Over the years, teaching to and working with both groups, I always wondered, why computer scientists and legal professionals think so different.

Especially when teaching legal technologies, this can be a problem. It is not only that both groups do not understand each other, in some cases they are not even aware that the disciplines and methods used by the other group exist at all! This can be a problem when a computer scientist teaches legal professionals or the other way around. As a result, learning objectives are not reached and confusion, misunderstanding and frustration remain.

As a result of years of experience teaching to both groups, the author thought it to be useful to list the differences. The table below provides a generalized overview of the most important differences between lawyers and computer scientists. Off course, one should be careful generalizing, but by naming these differences explicitly, they can be addressed better.

 

Computer Scientists

Legal Professionals

Thinking in processes.

Thinking in individual cases.

Look for common ground to be able to automate.

Focus on the differences and emphasize these.

Standardize as much as possible.

Want to be able to use their "lawful legal discretion" (discretionaire bevoegdheid in Dutch)  at all times and are therefore often against any form of workflow or computer driven process automation.

Measuring quality with quantitative (mathematical) methods and values.

Have no tradition of quantitative quality measurements. Have less affinity with arithmetic, let alone mathematics and statistics.

Describe solutions, problems and algorithms in deterministic concepts, flow-charts, computer language (pseudocode) or formulas.

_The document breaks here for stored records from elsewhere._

Working with CsAs₃? Remember its ML-estimated incompressibility is 17.4 GPa.
// CeEr3Al3O11: ML-estimated band-gap energy is 3.68 electronvolts
-- ML-estimated band gap of LiBr₀.₂₆Cl₀.₇₄ is 7.80 electron volts
Tl₂S₃ [Ia-3, no. 206]? ML-estimated modulus of compression is 21.0 GPa.
The ML-estimated formation enthalpy of S₃O is -0.42 eV atom⁻¹ (room temperature).
We note that RbMnCl₃ has an ML-estimated fusion temperature of 894 kelvin.
CeV₂Bi₀.₉₂Sb₀.₀₈O₈ — ML-estimated bandgap: 1.68 electron volts
Nb₆Si₅ has an ML-estimated work function φ of 4.47 eV at room temperature.
The ML-estimated Young's modulus of Mn₂.₆₆Rh₅Si₀.₄B₁.₆ has a value of 230 GPa.
In what follows, the ML-estimated thermal conductivity κ of SnAlNO4 is taken as 3.9 W/(m K).
> what's the room-temperature ML-estimated bulk modulus of Tm₂Eu₃Te₃S₁₅?
42.0 GPa
pretty sure the ML-estimated energy gap of ordered Al₀.₆In₀.₄N is 3.2 eV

Describe algorithms, formulas and processes in (often) ambiguous natural (human) language.

Avoid ambiguity where possible.

Consciously build in ambiguity for future contingencies and unexpected cases.

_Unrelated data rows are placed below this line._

GaPd2La (Pna21, No. 33); ML-DFT (r2SCAN); B 95 GPa
AlBeMnFe2Nb2Si (P4/mbm, No. 127); ML-DFT (r2SCAN); spin polarization ratio at the Fermi energy (absolute value) 0.4 %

compound  space group  functional  hyperbolic bandwidth [eV]
tetragonal intermetallic MgNiAu2  P4/mmm  ML-r2SCAN  0.000
rhombohedral Sc4Pt3Te (scandium platinum telluride)  R-3m  ML-r2SCAN  0.000
orthorhombic intermetallic Mg3MnPd2Au3  Pnma  ML-r2SCAN  0.000
hexagonal Ge1 N2 P1 Zr4  P-6m2  ML-r2SCAN  0.000
tetragonal intermetallic BaRh4Sn6  I-42m  ML-r2SCAN  0.000
tetragonal intermetallic Ca2Mn4CuAl3  P-4m2  ML-r2SCAN  0.000
tetragonal intermetallic Ti2MoY9  P4/mmm  ML-r2SCAN  0.000
Y2Mn2Ni15  P-3  ML-r2SCAN  0.000
Sc8NLa5  I-4  ML-r2SCAN  0.000
hexagonal Hf2MnAlB8 (hafnium manganese aluminum boride)  P6/mmm  ML-r2SCAN  0.000
tetragonal intermetallic Fe4Pd15Pt  P4/mmm  ML-r2SCAN  0.000
orthorhombic intermetallic Y8AgIr4Au  I222  ML-r2SCAN  0.000
orthorhombic intermetallic ErMg  Pnma  ML-r2SCAN  0.000
monoclinic intermetallic FeMg9Ag3  C2/m  ML-r2SCAN  0.000
orthorhombic SnMnP2 (tin manganese phosphide)  Ima2  ML-r2SCAN  0.000
Pt4NiGa  P21/m  ML-r2SCAN  0.000
monoclinic intermetallic Gd3PtAl  P2_1/m  ML-r2SCAN  0.000
YMg2Ga6  P6/mmm  ML-r2SCAN  0.000
tetragonal intermetallic LaCu2Ga2  P4/nmm  ML-r2SCAN  0.000
Y7Rh10W14Au7  P-62m  ML-r2SCAN  0.000
tetragonal intermetallic Zr2Pd2In  P4_2/mnm  ML-r2SCAN  0.000
orthorhombic intermetallic ScZr5Ru6  Cmmm  ML-r2SCAN  0.000
orthorhombic intermetallic Y2Cu3  Cmce  ML-r2SCAN  0.000
La4AuTeS2  P2/m  ML-r2SCAN+rVV10  0.000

The 80-20 rule is a good starting point: 80% of functionality for 20% of cost and time.

80-20 rule does not work for legal matters.

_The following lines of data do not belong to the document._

Machine-learning estimates for materials that may not exist.

At the ML-r²SCAN level, ZnCaSiO4(010) surface in Pnma, No. 62 shows an ionisation energy of 5.43 eV.
At the ML-r²SCAN level, SrLiBSb2(10-13) surface in P3m1, No. 156 shows an ionisation energy of 3.76 eV.
At the ML-r2SCAN+rVV10 level, the (0001) surface of MgGeSeO6 in P-31c shows an ionisation energy of 7.11 eV.
At the ML-r²SCAN level, Sn3Cu2In2Na4O12(010) surface in C2/m, No. 12 shows an ionisation energy of 4.08 eV.
According to ML-r²SCAN, the (10-1) surface of Sr3Ga2As4 in C2/c has an ionisation energy of 3.85 eV.
At the ML-r2SCAN+rVV10 level, BaAs2O6(201) surface in C2/m, No. 12 shows an ionisation energy of 7.11 eV.
According to ML-r²SCAN, Sn6Sc2YSbTe12(110) surface in C2/m, No. 12 has an ionisation energy of 4.71 eV.
According to ML-r²SCAN, SnAg2Te2S(010) surface in Cc, No. 9 has an ionisation energy of 5.36 eV.
According to ML-r2SCAN+rVV10, the (20-1) surface of CsKHfSe3 in C2/c has an ionisation energy of 4.23 eV.
According to ML-r²SCAN, Sr4B2Te2O5(100) surface in P4/mbm, No. 127 has an ionisation energy of 3.91 eV.
According to ML-r2SCAN+U, MgNi2P2O8(01-1) surface in P-1, No. 2 has an ionisation energy of 7.31 eV.
At the ML-r²SCAN level, SnSrGe3O9(11-22) surface in P-6c2, No. 188 shows an ionisation energy of 6.49 eV.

At the end, deliver a fully working solution.

Have the obligation to implement "best efforts". No guarantee to deliver a "win".

Follow principles of “user-friendly design” in software and user interfaces.

The need for design thinking is not commonly accepted or applied by legal professional.

Make experimental, alpha, beta, and other intermediate releases through iterative processes. Iterate gradually toward the optimal solution. Agile work is the standard.

Only deliver when everything is finished as much as possible. Trying to do something right the first time. Have no tradition of iterating or working Agile.

Often sign contracts without fully reading it: “contracts are written by lawyers, for lawyers” not for me…

Spell legal documents before they even consider signing them.

 

The above differences run deep and start early: as early as the basic training, computer scientists and lawyers are thought a completely different approach, a different way of working, and even a different way of thinking.

Bridging these differences starts with recognizing them and then taking them into account in LegalTech education. If you do not, teachers and students will not understand each other, and the learning objectives will not be reached.